> **ACTIVITY**: Within the records below, find each line that holds the string "relaxed", then copy it.

(Stored data)

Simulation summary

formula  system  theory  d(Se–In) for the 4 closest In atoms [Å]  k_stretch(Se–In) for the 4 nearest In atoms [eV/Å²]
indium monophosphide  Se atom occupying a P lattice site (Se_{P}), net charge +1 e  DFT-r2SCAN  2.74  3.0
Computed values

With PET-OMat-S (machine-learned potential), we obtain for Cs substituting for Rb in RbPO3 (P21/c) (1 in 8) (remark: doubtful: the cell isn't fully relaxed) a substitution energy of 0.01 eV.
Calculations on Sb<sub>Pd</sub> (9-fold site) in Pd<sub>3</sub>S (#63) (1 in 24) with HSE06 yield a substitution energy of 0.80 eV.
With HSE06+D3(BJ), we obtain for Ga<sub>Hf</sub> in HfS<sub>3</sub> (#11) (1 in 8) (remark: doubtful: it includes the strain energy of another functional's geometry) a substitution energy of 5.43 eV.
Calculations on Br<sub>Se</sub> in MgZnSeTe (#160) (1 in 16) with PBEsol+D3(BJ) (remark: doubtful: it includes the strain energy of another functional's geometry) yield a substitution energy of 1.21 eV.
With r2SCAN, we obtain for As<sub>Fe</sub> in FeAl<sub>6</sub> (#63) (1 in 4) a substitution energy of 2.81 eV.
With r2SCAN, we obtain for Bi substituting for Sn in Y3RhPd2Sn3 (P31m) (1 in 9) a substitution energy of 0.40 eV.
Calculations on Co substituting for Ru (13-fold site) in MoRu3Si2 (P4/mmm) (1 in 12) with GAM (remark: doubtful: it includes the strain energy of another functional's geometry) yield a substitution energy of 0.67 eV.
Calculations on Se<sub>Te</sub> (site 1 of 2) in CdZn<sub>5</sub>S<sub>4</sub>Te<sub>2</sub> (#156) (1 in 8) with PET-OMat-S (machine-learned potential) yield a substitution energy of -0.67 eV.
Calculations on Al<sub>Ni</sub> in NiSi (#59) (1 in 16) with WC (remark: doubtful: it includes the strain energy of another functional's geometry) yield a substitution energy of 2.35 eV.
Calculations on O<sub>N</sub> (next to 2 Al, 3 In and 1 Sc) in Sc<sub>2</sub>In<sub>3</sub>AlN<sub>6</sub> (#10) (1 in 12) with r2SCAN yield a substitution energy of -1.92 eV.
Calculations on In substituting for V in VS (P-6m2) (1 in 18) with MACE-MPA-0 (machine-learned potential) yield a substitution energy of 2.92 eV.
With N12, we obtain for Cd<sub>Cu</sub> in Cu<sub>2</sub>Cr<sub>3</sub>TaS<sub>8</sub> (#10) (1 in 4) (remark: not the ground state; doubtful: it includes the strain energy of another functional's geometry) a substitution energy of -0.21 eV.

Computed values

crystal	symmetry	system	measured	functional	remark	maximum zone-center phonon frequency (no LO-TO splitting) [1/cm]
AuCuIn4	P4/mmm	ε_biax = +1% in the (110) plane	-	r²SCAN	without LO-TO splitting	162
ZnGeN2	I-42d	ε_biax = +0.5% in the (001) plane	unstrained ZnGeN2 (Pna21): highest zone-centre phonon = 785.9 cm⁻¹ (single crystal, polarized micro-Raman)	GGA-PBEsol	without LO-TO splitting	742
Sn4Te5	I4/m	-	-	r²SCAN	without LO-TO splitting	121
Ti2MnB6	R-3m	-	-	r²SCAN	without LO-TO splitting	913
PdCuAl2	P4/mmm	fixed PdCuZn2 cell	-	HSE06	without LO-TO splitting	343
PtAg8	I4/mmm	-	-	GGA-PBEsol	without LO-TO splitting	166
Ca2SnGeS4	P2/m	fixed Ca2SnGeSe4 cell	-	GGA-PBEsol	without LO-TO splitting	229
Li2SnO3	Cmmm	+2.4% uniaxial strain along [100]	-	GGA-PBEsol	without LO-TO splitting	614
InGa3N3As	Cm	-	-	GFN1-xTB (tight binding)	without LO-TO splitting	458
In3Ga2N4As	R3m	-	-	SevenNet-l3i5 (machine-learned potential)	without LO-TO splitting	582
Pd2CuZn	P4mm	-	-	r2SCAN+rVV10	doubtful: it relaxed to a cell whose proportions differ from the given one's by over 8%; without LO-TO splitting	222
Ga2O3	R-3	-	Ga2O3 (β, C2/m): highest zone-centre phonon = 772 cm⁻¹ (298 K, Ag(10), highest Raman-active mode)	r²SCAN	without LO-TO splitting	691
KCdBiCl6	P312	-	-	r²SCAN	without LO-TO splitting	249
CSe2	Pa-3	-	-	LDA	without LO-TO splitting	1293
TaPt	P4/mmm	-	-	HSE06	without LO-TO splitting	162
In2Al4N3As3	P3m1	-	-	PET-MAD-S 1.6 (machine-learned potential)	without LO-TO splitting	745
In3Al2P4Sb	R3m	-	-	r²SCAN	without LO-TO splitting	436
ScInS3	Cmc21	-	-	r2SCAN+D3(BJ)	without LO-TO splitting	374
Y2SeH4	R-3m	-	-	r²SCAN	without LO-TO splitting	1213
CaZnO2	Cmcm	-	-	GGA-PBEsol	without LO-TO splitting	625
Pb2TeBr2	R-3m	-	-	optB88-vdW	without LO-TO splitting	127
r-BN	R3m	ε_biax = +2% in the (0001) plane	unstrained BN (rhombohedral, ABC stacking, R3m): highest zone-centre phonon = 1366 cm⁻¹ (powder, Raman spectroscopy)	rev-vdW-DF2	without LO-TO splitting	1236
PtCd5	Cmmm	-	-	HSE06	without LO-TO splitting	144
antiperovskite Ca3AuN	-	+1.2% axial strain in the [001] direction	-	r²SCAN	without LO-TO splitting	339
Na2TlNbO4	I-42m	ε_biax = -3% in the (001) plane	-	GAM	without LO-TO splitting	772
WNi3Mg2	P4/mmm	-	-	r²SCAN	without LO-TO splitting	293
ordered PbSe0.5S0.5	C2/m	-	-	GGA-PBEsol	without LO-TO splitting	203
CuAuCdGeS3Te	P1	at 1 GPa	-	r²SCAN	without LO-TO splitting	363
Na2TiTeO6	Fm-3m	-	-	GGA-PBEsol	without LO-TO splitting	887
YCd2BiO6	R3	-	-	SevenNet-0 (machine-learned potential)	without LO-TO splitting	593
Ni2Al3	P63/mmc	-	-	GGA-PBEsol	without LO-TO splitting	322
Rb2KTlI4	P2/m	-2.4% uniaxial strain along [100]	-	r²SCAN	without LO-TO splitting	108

> **EXERCISE SOLUTION**:
With PET-OMat-S (machine-learned potential), we obtain for Cs substituting for Rb in RbPO3 (P21/c) (1 in 8) (remark: doubtful: the cell isn't fully relaxed) a substitution energy of 0.01 eV.
Pd2CuZn	P4mm	-	-	r2SCAN+rVV10	doubtful: it relaxed to a cell whose proportions differ from the given one's by over 8%; without LO-TO splitting	222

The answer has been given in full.